Because of Mello's record on reproductive rights, Sanders's support for him has a lot of people up in arms.
If you're unfamiliar with what a ban on abortions after 20 weeks entails, almost all abortions (roughly 99 percent), occur before 21 weeks.
Moreover, supporting mandatory ultrasounds for abortions is seen by many as a clear attempt to induce guilt during a process that can already be extremely difficult.
This is why pro-choice groups like NARAL have been very critical of Sanders and the Democratic National Committee for supporting Mello.
In a statement, NARAL Pro-Choice President Ilyse Hogue said,
The actions... by the DNC to embrace and support a candidate for office who will strip women -- one of the most critical constituencies for the party -- of our basic rights and freedom is not only disappointing, it is politically stupid.

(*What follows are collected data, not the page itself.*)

Output of a DFT surrogate.

ML-HSE06 gives LiHoTe2 (#113) an optical birefringence of 0.061.
ML-HSE06 gives olivine MgLiPO4 an optical birefringence of 0.016.
ML-HSE06 predicts that NaZn4SbO7 (P63mc) has an optical birefringence of 0.008.
ML-r²SCAN and r²SCAN+rVV10 gives GeS2 (#72) an optical birefringence of 0.504.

# Machine-learning estimates for known or invented materials

crystal  space group  functional  energy of the lowest-lying plasmon [eV]
Ga6RuAu  Pm-3, No. 200  ML-DFT (r2SCAN)  14.8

Formula & Symmetry & Functional & Result \\
\hline
Al2Ni3Sn8Ge3Pt4Au & P-4m2 & ML-r2SCAN meta-GGA & mean atomic volume 19.4 A^3/atom \\
monoclinic MoPd2Pt & No. 10 & ML-r2SCAN meta-GGA & free-carrier plasma energy without interband screening 6.16 eV \\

Compound & Space group & Theory & Electrical resistivity at 300 K [uOhm cm] \\
\hline
Nd$_2$GaCo$_8$Si$_9$ (neodymium gallium cobalt silicide) & P2$_1$ & ML-r²SCAN & 56 \\
Ba2LiMg3Pt2 & C2/c & ML-PBEsol+SOC & 49 \\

# ML estimates for possibly hypothetical materials (not calculations)

Within ML-r2SCAN+D4, Li3SbTe3 (space group Pnma) is found to have a density of 4.4 g/cm³.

{"formula": "KCeMnWO6", "sg": "R3m, rhombohedral", "xc": "ML-r²SCAN+U", "K0 [GPa]": 130}
{"formula": "Bi2OSe2", "sg": "Cmc21, orthorhombic", "xc": "ML-HSE06 with spin-orbit coupling where it matters, over all directions", "electron effective mass [mₑ]": 0.29}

# Learned estimates of DFT results for materials that may not exist

| formula | space group | system | functional | remark | result |
|---|---|---|---|---|---|
| P4mm barium titanate (110) deposited on I-42d zinc cyanamide (100) | - | - | ML-r2SCAN+rVV10 with HSE06 band edges | - | valence offset (film less substrate) -0.63 eV |
| K2RbBa6Re3O18 | No. 26 | - | ML-DFT-HSE06 | - | electronic permittivity 3.63 |
| AlAsP (P content 56.25%)–AlAsP (P content 43.75%) heterointerface on GaAs(001) | - | - | ML-HSE06 + SOC | this method failed a lab check | hole barrier from the first layer into the second -0.04 eV |
| Mg0.6Sr0.4O gate dielectric on gallium nitride | - | - | ML-r2SCAN with hybrid band edges | a learned potential made the glass; this method failed a lab check | electron barrier 1.17 eV |
| LaRhPtAl5 | Imm2 | (110) surface | ML-DFT-r2SCAN | - | work function 3.52 eV |
| Sc3IrZn8 | No. 160 | - | ML-DFT-r2SCAN | - | bulk modulus 113 GPa |
| MgO | Fm-3m | In on Mg's site | ML-DFT-HSE06 | further charges may be stable | transition level above valence band (+1/0) 5.79 eV |
| amorphous Sc0.74Si0.21Zr0.05O0.72N0.61 | - | - | ML-r2SCAN with HSE06's shift | a learned potential made the glass; this method failed a lab check | estimated Tauc gap 3.65 eV |
| amorphous Si0.54Sc0.3Y0.16O1.62N0.1 | - | - | ML-DFT-r2SCAN | a learned potential made the glass | estimated gap with tail states 3.91 eV |
| Y3Ga5Te12 | P4/nbm | - | ML-r2SCANh | - | electronic permittivity 9.8 |
| tantalum carbide (001) (rock salt type) covered by CuPd (110) | - | - | ML-r2SCAN+rVV10 | this method failed a lab check | work of separation 2.87 J/m² |
| K2LiAs7 | No. 65 | - | ML-r2SCAN+rVV10 | - | estimated band gap 1.03 eV |
| LaPd2Au3 | Imm2 | (123) surface | ML-RPBE | - | adsorption energy of CO by RPBE -0.96 eV |
| Ba16Y3MgGa2Sn6 | No. 156 | - | ML-DFT-PBEsol | - | shear modulus 11.9 GPa |
| InGaAs2 (110)–ScSn2 interface | - | - | ML-DFT-r2SCAN | - | interface energy 0.06 J/m² |
| potassium niobate–YLuO3 heterointerface on BaSnO3(001) | - | - | an ML model of a dielectric-dependent hybrid + SOC | this method failed a lab check | electron barrier from the first layer into the second 3.60 eV |
| amorphous La42Hf27Pb24Si7 oxide | - | - | ML-r2SCAN with HSE06's shift | a learned potential made the glass; this method failed a lab check | estimated Tauc gap 3.48 eV |
| Sb | R-3m | dilute Ca solute | ML-r2SCAN+rVV10 | - | heat of solution from its element -1.09 eV |
| ThHfPd6 | No. 194 | - | ML-DFT-r2SCAN | - | estimated band gap 0.00 eV |
| Pnma Ir3Si4(100) on Fm-3m Rb2Se(111) | - | - | ML-r2SCAN+rVV10 with HSE06 band edges | this method failed a lab check | electron barrier 0.56 eV |
| Li3Sc2PaS6 | No. 12 | neutral S vacancy, under sulfur-rich conditions | ML-r2SCAN+rVV10 | - | formation energy 4.77 eV |
| P4/nmm BaHfN2 (001) deposited on Fm-3m magnesium sulfide (100), lattice match 2 | - | - | ML-r2SCAN+rVV10 with HSE06 band edges | - | valence offset (film less substrate) 1.08 eV |
| TiTaPd6 | No. 194 | - | ML-DFT-r2SCAN | - | estimated band gap 0.00 eV |
| ScSmO3 gate dielectric on indium arsenide | - | - | ML-r2SCAN with hybrid band edges | a learned potential made the glass; this method failed a lab check; 4f levels left out | electron barrier 3.25 eV |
Crystal & Method & Remark & Estimated Tauc gap [eV] \\
\hline
amorphous Y46Si36Al11La7 oxide & ML-r2SCAN with HSE06's shift & a learned potential made the glass; this method failed a lab check & 6.15 \\
amorphous La98Hf2 oxide & ML-r2SCAN with HSE06's shift & a learned potential made the glass; this method failed a lab check & 4.85 \\
amorphous Ag59Te41 (at.%) & ML-r2SCAN with HSE06's shift & a learned potential made the glass; this method failed a lab check & 0.98 \\
amorphous B52Al41P7 oxide & ML-r2SCAN with HSE06's shift & a learned potential made the glass; this method failed a lab check & 7.03 \\
amorphous Al2O3–Sc2O3–SiO2–HfO2 (47.6 mol% Al2O3, 13.7 mol% Sc2O3, 22.6 mol% SiO2, 16.1 mol% HfO2) & ML-r2SCAN with HSE06's shift & a learned potential made the glass; this method failed a lab check & 6.00 \\
amorphous SnO2–SiO2–Ga2O3–Al2O3 (48.8 mol% SnO2, 34.9 mol% SiO2, 11.6 mol% Ga2O3, 4.7 mol% Al2O3) & ML-r2SCAN with HSE06's shift & a learned potential made the glass; this method failed a lab check & 3.30 \\
amorphous HfO2–TiO2–Nb2O5–Ta2O5 (53.2 mol% HfO2, 31.2 mol% TiO2, 11 mol% Nb2O5, 4.6 mol% Ta2O5) & ML-r2SCAN with HSE06's shift & a learned potential made the glass; this method failed a lab check & 4.25 \\
amorphous ZrO2–ZnO (87 mol% ZrO2, 13 mol% ZnO) & ML-r2SCAN with HSE06's shift & a learned potential made the glass; this method failed a lab check & 5.07 \\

Values estimated by a neural network for materials that may not exist (not first-principles results)

[ML-DFT-r2SCAN] AuCu₂TaTe₂S₂ in Cmm2: shear modulus G = 20.1 GPa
Predictions of a model fitted to DFT for known or invented materials (not first-principles results)

[ML-DFT (r2SCAN)] monoclinic GaRhLa2 in P21/m, (100) surface plane: surface energy γ = 0.77 J/m2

Crystal & Space group & Functional & Estimated band gap [eV] \\
\hline
Li2Ga6AgAs3Se6 & R3 & ML-GW (G₀W₀@r2SCAN) & 1.6 \\
KCsMg2Te3 & P213 & ML-DFT-HSE06 & 3.1 \\
InCaN & P63mc, hexagonal & ML-GW (G₀W₀@r2SCAN) & 1.8 \\
FrK2Sb3Bi2 & R-3m, rhombohedral & ML-DFT-HSE06 & 0.5 \\
RaSb4O4(SO4)2(OH)2·2H2O & C2/c, monoclinic & ML-DFT-HSE06 & 5.1 \\
Zn2Ti2O5 & Cm & ML-DFT-HSE06 & 0.9 \\
Li3OCl & Pm-3m & ML-DD-RSH-CAM & 8.5 \\
TaCa3Si2B3O14 & P321, trigonal & ML-DFT-HSE06 & 6.2 \\
Sn2InCuSe4 & Ama2, orthorhombic & ML-DFT-HSE06 & 0.8 \\
C14H14FNO2 & P-1 & ML-DFT-HSE06 & 4.0 \\
B5H6N2O4 & C2/c, monoclinic & ML-DFT-HSE06 & 6.7 \\
RhMn2O4 & P-1, triclinic & ML-DFT-HSE06 & 1.6 \\
Hg4As2Se3 & P2221 & ML-DFT-HSE06 & 1.0 \\
NaScW2Si6Ti12 & P63/mcm, hexagonal & ML-DFT-HSE06 & 0.0 \\
GaNi5Mn2 & I4/mmm, tetragonal & ML-DFT-HSE06 & 0.0 \\
Mo2MnTi3Si6O24 & R3, rhombohedral & ML-DFT-HSE06 & 1.6 \\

Predictions of a model fitted to DFT for known or invented materials:

| Crystal | Theory | Remark | Ideal work of separation [J/m2] |
|---|---|---|---|
| Tl(0001) bonded to Ta2O5(100) | ML-r2SCAN+rVV10 | this method failed a lab check | 0.47 |
| Ag(001) bonded to Zr-terminated ZrB2(0001) | ML-r2SCAN+rVV10 | this method failed a lab check | 3.19 |
| Rh(001) bonded to Pt2Si(101) | ML-r2SCAN+rVV10 | this method failed a lab check | 3.59 |
| Al3Sc(111) on Re-ended ReB2(0001) (rhenium diboride structure) | ML-r2SCAN+rVV10 | this method failed a lab check | 4.09 |
| Ni(001) on WO2(111) (tugarinovite structure) | ML-r2SCAN+rVV10 | this method failed a lab check | 2.39 |
| TiAl(101) on Mo-ended MoC(0001) (tungsten carbide structure) | ML-r2SCAN+rVV10 | this method failed a lab check | 4.42 |
| Cu3Au(111) bonded to Y2Si2O7(111) | ML-r2SCAN+rVV10 | this method failed a lab check | 0.79 |
| Zn(0001) bonded to VSi2(0001) | ML-r2SCAN+rVV10 | this method failed a lab check | 1.98 |
| V(110) bonded to Pd2Si(0001) | ML-r2SCAN+rVV10 | this method failed a lab check | 3.93 |
| Ir(111) bonded to Ti5Si3(10−10) | ML-r2SCAN+rVV10 | this method failed a lab check | 5.35 |
| Bi(0001) on Si-ended La2SiO5(010) (X1 oxyorthosilicate structure) | ML-r2SCAN+rVV10 | this method failed a lab check | 0.35 |
| CuAu(101) bonded to ZnWO4(010) | ML-r2SCAN+rVV10 | this method failed a lab check | 0.71 |
| CuZn(110) on SiC(10−10) (4H structure) | ML-r2SCAN+rVV10 | this method failed a lab check | 2.66 |
| Al3Sc(111) bonded to BaO(001) | ML-r2SCAN+rVV10 | this method failed a lab check | 0.98 |
| CuZn(110) on BaSO4(100) (baryte structure) | ML-r2SCAN+rVV10 | this method failed a lab check | 0.42 |
| TiAl(101) on PtCoO2(11−20) (delafossite structure) | ML-r2SCAN+rVV10 | this method failed a lab check | 4.18 |
| Pd(111) bonded to TiN(110) | ML-r2SCAN+rVV10 | this method failed a lab check | 3.60 |
| TiN(001) bonded to corundum-type Al2O3(11−20) | ML-r2SCAN+rVV10 | this method failed a lab check | 1.14 |
| Al3Sc(111) on ScPO4(100) (zircon structure) | ML-r2SCAN+rVV10 | this method failed a lab check | 0.69 |
| Cu3Au(111) bonded to Sr-terminated SrSnO3(010) | ML-r2SCAN+rVV10 | this method failed a lab check | 0.84 |
| Cu(111) bonded to Pd2Si(10−11) | ML-r2SCAN+rVV10 | this method failed a lab check | 2.76 |
| In(101) bonded to NiSi(210) | ML-r2SCAN+rVV10 | this method failed a lab check | 1.82 |
| AgMg(110) bonded to AlF3(10−10) | ML-r2SCAN+rVV10 | this method failed a lab check | 0.55 |
| Co(0001) bonded to MoO2(100) | ML-r2SCAN+rVV10 | this method failed a lab check | 1.93 |
| Pt3Sn(111) bonded to TiAl-terminated Ti3AlC(001) | ML-r2SCAN+rVV10 | this method failed a lab check | 3.88 |
| Hf(0001) on ZrN(001) (rock salt structure) | ML-r2SCAN+rVV10 | this method failed a lab check | 3.04 |
| Mg(0001) on NaTaO3(010) (orthorhombic perovskite structure) | ML-r2SCAN+rVV10 | this method failed a lab check | 0.57 |
| V(110) bonded to Nb2C(01−12) | ML-r2SCAN+rVV10 | this method failed a lab check | 4.34 |
| Ca(001) bonded to zinc blende-type SiC(110) | ML-r2SCAN+rVV10 | this method failed a lab check | 2.18 |
| Sn(100) bonded to LiCl(001) | ML-r2SCAN+rVV10 | this method failed a lab check | 0.25 |
| Ga(010) bonded to Si-terminated W5Si3(110) | ML-r2SCAN+rVV10 | this method failed a lab check | 2.20 |
| Fe(110) bonded to C49-type TiSi2(001) | ML-r2SCAN+rVV10 | this method failed a lab check | 4.04 |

# A fitted model's guesses for real and hypothetical materials

Hf6Zr15Si2O11 in C222 was studied in ML-DFT-r2SCAN, where its predicted band gap equals 0.00 eV.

# Properties predicted by machine learning for materials that may not exist (not simulated directly)

monolayer ZrS3 on Td-MoTe2
functional: ML-r²SCAN+rVV10 with HSE06 band edges
remark: this method failed a lab check
φBn: 0.2 eV

monolayer PtS2 on Ni(100)
functional: ML-r²SCAN+rVV10 with HSE06 band edges
remark: this method failed a lab check
φBn: 1.3 eV

monolayer h-BN on Sc(10-10)
functional: ML-r²SCAN+rVV10 with HSE06 band edges
remark: this method failed a lab check
φBn: 1.6 eV

single-layer molybdenum disulfide/zirconium(0001) interface
functional: ML-r²SCAN+rVV10 with HSE06 band edges
remark: this method failed a lab check
φBn: 0.8 eV

monolayer WS2 on Td-MoTe2
functional: ML-r²SCAN+rVV10 with HSE06 band edges
remark: this method failed a lab check
φBn: 0.9 eV

single-layer palladium diselenide/iridium ditelluride interface
functional: ML-r²SCAN+rVV10 with HSE06 band edges
remark: this method failed a lab check
φBn: 1.2 eV

single-layer tin monoxide/zirconium silicon selenide interface
functional: ML-r²SCAN+rVV10 with HSE06 band edges
remark: this method failed a lab check
φBn: 2.3 eV

monolayer TiS3 on TaC(100)
functional: ML-r²SCAN+rVV10 with HSE06 band edges
remark: this method failed a lab check
φBn: 0.1 eV

single-layer MoSSe (Se side down)/lead(110) interface
functional: ML-r²SCAN+rVV10 with HSE06 band edges
remark: this method failed a lab check
φBn: 0.6 eV

single-layer platinum disulfide/tantalum disulfide interface
functional: ML-r²SCAN+rVV10 with HSE06 band edges
remark: this method failed a lab check
φBn: 1.7 eV

single-layer tin diselenide/silver(100) interface
functional: ML-r²SCAN+rVV10 with HSE06 band edges
remark: this method failed a lab check
φBn: 0.0 eV

single-layer antimonene/dicalcium nitride interface
functional: ML-r²SCAN+rVV10 with HSE06 band edges
remark: this method failed a lab check
φBn: 0.6 eV

monolayer ZrS3 on Td-WTe2
functional: ML-r²SCAN+rVV10 with HSE06 band edges
remark: this method failed a lab check
φBn: 0.2 eV

monolayer MoSe2 on Mg(0001)
functional: ML-r²SCAN+rVV10 with HSE06 band edges
remark: this method failed a lab check
φBn: 0.5 eV

single-layer α-In2Se3 (tetrahedral indium down)/yttrium(0001) interface
functional: ML-r²SCAN+rVV10 with HSE06 band edges
remark: this method failed a lab check
φBn: 0.4 eV

single-layer zirconium trisulfide/purple plague (111) interface
functional: ML-r²SCAN+rVV10 with HSE06 band edges
remark: this method failed a lab check
φBn: 0.2 eV

monolayer SnO on As(01-12)
functional: ML-r²SCAN+rVV10 with HSE06 band edges
remark: this method failed a lab check
φBn: 2.1 eV

single-layer bismuth telluride/tin(100) interface
functional: ML-r²SCAN+rVV10 with HSE06 band edges
remark: this method failed a lab check
φBn: -0.6 eV

single-layer bismuth oxychloride/zirconium silicon selenide interface
functional: ML-r²SCAN+rVV10 with HSE06 band edges
remark: this method failed a lab check
φBn: 0.2 eV

single-layer molybdenum diselenide/cobalt disilicide (111) interface
functional: ML-r²SCAN+rVV10 with HSE06 band edges
remark: this method failed a lab check
φBn: 1.2 eV

single-layer palladium diselenide/Td-WTe2 interface
functional: ML-r²SCAN+rVV10 with HSE06 band edges
remark: this method failed a lab check
φBn: 1.1 eV

monolayer Bi2Te3 on Mg(10-10)
functional: ML-r²SCAN+rVV10 with HSE06 band edges
remark: this method failed a lab check
φBn: -0.9 eV

single-layer MoSi2N4/Nb2CS2 interface
functional: ML-r²SCAN+rVV10 with HSE06 band edges
remark: this method failed a lab check
φBn: 1.9 eV

monolayer Sb2Te3 on NbSe2
functional: ML-r²SCAN+rVV10 with HSE06 band edges
remark: this method failed a lab check
φBn: 0.6 eV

Tom Perez, chairman of the Democratic National Committee (DNC), initially supported Mello, but seems to have walked back on this.
In a statement on Friday, Perez said he "fundamentally disagree[s] with Heath Mello's personal beliefs about women's reproductive health."
Perez said, "every Democrat," and all Americans for that matter, "should support a woman's right to make her own choices about her body and her health."
The DNC chairman said this "is not negotiable" and "should not change city by city or state by state."
Sanders, who recently traveled to Omaha to attend a rally for Mello, defended his decision to support Mello by arguing you can't cut people out of the party just because you don't agree with them on 100 percent of the issues.
He said that this is especially true "in some conservative states."
Speaking with NPR, Sanders said,
We have got to appreciate where people come from, and do our best to fight for the pro-choice agenda. But I think you just can't exclude people who disagree with us on one issue.
He contended reproductive rights are in better hands if Democrats control state and local governments around the country.
But it's clear many feel reproductive rights are a non-negotiable issue and believe Democrats must be aggressively pro-choice.
In spite of the fact Mello recently promised he would “never do anything to restrict access to reproductive health care," he's still facing criticism.
Still, many of Sanders' supporters and others have rushed to his defense and feel the situation has been exaggerated and misrepresented.
The debate over this, among other issues, has reignited the conversation over the divisiveness that's plagued Democrats since the US presidential campaign.
It seems the Democratic party is still struggling to come together and find its way in the era of Trump.